### Work task
Which months does the pottery blog post recap under their own headings? List all of them in the order they appear.

It is so very hard to juggle many things at once, and while I love to be super busy, it does take a toll, and many things do give and fall through the cracks here and there...and my blogging seems to be one that falls through the cracks ever so effortlessly...but seriously, I still feel guilty.
So let me recap...
January: I spent inside, I put away all of my Christmas decorations....The start of the new year always gets me into home-decor, I want to clean and organize and re-arrange everything...of course this meant organizing my studio,to make it more efficient and neat which of course helps when you're expecting an avalanche of work incoming. January also tested me, as I had to "impatiently" wait to hear from the shows I had applied to, in the hopes of being accepted...waiting is not my forte.
February: I got some shows approval, the main one being Carolina Fiber fest....I began to create a large amount of pieces, as I felt very confident this would be my biggest show and challenge yet. Of course, I always begin my list with very large quantity numbers, always to edit that in a realistic way..maybe if I had a better studio (not inside my closet and a side office table), maybe if I was a full time potter...but maybe I should try to keep my sanity by learning to predict quantities better, so I don't have to create so much in such a short period. My goal was over 500 individual miscellaneous pieces.
March: The stress was on!, I had barely made 100 pieces, with a month away from my first craft show, I was working until 3-4 am every day...my house was a mess, I was solely focusing on my business, letting my home kinda fall apart ..no time to cook or work out..no time for anything else really.....thankfully my husband is amazingly supportive and doesn't complain if the dishes pile up like the Eiffel tower...he may not wash them, but he doesn't blame me or complain..and that helps *_^
April: STRESS + PANIC ; with a week away from my first 3 day show, I was about 50 yarn bowls short...I needed to bisque, glaze and high fire so many pieces...my awesome kiln powered through and performed amazingly!, I ran him every single day for about 9 days straight...I had never fired so much...but I was under a personal deadline, and I needed to make it happen. Of course, with pottery, anything can happen..and I mean anything BAD...now add the finicky porcelain diva that she is, and you have a recipe for heartbreak and potential disaster....overall I lost 10 pieces to bad glazing outcomes...cracking , etc. each piece that doesn't turn out well breaks my heart...but it is something I must learn to accept.....not easy though.

### The data
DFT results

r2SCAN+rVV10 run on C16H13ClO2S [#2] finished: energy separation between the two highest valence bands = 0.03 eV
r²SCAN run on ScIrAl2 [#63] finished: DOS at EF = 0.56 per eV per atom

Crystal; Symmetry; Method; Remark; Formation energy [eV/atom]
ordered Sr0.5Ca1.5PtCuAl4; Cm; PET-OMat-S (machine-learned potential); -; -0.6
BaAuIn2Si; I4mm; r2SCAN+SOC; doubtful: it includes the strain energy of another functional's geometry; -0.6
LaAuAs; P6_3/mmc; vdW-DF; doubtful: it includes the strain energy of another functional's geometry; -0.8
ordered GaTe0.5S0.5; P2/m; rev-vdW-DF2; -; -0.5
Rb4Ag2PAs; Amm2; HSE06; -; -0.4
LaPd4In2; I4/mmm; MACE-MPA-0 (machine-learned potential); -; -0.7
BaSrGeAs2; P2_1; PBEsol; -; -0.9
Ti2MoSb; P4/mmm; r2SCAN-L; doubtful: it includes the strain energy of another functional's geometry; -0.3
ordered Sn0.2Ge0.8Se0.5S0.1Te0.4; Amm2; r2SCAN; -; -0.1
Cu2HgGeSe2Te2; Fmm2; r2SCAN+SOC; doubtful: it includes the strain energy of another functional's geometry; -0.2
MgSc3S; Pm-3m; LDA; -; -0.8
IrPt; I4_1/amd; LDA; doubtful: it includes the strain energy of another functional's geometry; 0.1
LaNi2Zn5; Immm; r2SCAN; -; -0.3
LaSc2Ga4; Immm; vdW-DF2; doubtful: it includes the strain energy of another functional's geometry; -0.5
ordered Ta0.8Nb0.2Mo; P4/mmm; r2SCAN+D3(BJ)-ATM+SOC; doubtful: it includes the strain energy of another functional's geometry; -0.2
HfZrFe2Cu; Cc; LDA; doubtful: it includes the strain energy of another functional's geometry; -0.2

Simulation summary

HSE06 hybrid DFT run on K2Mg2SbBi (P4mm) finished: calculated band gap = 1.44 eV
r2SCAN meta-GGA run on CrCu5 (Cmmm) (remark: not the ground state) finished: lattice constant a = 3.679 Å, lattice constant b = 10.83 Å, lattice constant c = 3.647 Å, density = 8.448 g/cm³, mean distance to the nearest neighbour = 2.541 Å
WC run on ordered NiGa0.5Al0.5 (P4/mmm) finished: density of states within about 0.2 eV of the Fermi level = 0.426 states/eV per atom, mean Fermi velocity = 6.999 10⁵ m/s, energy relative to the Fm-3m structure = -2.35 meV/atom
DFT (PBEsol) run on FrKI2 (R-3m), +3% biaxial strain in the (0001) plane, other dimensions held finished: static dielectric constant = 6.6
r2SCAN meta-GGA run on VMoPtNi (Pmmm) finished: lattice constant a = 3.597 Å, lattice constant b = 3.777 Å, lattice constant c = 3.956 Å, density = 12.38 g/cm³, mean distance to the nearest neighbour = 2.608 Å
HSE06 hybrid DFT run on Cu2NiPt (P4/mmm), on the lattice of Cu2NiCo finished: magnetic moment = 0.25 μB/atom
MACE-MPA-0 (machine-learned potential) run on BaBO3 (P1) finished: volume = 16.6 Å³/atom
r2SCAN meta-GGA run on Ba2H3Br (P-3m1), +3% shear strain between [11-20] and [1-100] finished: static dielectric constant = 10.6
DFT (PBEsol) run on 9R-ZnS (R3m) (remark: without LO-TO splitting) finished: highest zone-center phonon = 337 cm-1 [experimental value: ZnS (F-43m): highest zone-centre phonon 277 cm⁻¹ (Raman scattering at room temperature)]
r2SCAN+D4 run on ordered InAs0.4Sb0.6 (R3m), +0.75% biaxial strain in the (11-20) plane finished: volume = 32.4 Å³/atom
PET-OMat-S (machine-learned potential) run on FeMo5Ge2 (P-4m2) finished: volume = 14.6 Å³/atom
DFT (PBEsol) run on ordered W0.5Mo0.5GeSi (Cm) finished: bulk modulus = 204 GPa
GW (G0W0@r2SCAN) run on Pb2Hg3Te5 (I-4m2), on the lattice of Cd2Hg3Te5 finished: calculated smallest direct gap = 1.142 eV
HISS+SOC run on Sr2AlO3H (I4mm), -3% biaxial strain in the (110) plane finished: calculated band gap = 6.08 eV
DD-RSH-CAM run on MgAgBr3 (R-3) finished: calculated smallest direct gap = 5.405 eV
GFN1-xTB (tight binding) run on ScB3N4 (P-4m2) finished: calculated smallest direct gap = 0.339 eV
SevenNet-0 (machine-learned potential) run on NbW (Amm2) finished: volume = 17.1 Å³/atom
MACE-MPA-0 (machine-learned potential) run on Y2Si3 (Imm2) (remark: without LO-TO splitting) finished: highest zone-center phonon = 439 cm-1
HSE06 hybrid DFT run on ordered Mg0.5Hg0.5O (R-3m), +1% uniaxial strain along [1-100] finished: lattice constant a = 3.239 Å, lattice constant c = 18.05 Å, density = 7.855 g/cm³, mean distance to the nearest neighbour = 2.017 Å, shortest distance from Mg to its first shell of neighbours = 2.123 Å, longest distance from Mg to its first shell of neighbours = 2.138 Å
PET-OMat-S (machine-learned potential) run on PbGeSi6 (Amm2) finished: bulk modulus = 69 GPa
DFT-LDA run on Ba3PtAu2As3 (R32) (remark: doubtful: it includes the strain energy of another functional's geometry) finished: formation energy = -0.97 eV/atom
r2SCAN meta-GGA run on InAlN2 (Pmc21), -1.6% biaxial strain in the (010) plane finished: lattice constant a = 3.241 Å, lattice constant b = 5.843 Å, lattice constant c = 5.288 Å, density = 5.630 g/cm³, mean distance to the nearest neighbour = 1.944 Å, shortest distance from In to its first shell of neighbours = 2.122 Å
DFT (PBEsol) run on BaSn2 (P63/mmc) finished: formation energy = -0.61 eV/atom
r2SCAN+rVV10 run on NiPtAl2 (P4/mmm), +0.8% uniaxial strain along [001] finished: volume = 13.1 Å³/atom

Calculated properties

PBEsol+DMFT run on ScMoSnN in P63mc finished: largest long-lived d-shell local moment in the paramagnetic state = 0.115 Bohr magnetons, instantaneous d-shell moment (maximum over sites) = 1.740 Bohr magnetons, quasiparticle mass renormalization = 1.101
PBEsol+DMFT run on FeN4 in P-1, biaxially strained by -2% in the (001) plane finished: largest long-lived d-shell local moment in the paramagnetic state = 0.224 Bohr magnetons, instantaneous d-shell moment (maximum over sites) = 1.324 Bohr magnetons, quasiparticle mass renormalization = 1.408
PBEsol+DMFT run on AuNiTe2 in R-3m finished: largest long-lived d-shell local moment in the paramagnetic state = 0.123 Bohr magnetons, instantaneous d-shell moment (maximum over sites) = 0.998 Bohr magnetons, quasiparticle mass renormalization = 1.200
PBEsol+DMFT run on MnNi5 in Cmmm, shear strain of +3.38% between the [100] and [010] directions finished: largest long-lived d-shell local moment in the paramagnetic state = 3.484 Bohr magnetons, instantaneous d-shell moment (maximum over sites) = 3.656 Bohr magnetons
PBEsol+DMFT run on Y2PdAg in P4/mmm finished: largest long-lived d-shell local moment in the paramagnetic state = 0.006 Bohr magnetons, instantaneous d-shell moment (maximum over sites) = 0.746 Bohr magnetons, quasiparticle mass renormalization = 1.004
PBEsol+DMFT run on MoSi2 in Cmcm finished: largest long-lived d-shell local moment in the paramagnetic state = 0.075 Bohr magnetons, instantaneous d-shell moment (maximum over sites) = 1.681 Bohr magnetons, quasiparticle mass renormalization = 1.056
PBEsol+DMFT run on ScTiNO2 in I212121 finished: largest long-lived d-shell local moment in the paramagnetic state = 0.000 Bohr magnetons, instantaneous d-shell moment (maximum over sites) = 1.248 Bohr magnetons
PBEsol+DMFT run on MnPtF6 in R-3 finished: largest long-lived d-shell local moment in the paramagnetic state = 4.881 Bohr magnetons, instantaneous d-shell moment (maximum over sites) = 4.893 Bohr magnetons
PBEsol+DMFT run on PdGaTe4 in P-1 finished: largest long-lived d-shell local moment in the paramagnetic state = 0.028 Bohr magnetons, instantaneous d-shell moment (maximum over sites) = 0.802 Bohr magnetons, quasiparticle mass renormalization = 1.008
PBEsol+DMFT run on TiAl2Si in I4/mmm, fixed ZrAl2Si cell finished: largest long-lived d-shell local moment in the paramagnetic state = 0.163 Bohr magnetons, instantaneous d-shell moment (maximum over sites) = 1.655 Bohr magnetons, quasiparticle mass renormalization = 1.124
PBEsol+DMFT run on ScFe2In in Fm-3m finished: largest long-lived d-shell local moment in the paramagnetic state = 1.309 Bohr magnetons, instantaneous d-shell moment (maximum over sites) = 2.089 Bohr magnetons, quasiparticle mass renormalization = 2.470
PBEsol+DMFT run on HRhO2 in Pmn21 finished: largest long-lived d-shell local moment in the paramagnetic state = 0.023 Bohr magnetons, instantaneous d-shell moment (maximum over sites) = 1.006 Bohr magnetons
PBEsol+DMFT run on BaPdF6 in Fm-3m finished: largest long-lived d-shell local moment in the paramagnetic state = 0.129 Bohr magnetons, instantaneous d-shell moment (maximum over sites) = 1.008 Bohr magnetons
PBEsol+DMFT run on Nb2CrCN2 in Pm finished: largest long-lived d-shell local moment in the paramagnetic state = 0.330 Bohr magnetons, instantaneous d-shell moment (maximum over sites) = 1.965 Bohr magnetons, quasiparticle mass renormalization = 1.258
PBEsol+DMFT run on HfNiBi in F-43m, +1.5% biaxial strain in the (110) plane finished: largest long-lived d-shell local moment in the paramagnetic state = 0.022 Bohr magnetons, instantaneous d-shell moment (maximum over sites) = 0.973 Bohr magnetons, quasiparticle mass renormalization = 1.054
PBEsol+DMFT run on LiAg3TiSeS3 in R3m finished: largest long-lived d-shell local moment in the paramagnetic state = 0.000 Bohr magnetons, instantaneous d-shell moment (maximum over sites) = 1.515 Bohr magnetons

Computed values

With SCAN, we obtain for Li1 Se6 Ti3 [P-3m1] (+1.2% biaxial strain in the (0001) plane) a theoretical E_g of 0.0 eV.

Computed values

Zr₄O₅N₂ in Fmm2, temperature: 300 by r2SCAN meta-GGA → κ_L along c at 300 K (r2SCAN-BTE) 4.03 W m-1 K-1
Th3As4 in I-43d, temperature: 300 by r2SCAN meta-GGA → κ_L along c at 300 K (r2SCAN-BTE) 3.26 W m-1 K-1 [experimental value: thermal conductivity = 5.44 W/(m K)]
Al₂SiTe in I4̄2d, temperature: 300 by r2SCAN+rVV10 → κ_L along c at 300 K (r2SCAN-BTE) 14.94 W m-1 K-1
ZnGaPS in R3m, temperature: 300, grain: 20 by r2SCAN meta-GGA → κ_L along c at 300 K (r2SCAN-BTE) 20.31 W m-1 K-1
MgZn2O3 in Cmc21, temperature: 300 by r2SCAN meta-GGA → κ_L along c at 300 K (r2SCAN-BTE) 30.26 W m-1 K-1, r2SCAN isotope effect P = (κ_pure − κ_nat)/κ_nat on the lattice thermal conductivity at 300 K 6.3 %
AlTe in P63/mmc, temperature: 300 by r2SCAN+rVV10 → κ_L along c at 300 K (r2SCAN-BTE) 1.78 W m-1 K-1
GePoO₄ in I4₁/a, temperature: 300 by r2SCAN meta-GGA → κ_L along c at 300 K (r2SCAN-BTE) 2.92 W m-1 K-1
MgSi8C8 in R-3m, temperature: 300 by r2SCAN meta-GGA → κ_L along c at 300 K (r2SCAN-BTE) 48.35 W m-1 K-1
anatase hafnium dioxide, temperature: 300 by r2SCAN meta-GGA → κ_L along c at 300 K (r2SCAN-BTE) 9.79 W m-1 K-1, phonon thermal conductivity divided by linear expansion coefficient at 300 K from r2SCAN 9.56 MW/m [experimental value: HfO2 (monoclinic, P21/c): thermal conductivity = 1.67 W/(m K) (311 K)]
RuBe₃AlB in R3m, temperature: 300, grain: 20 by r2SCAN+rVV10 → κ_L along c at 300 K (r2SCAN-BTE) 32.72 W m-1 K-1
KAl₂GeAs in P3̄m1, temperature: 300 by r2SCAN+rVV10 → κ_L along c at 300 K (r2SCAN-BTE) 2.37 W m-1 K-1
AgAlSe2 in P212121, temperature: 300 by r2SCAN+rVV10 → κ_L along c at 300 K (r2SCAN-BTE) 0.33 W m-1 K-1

### Answer section
January, February, March, April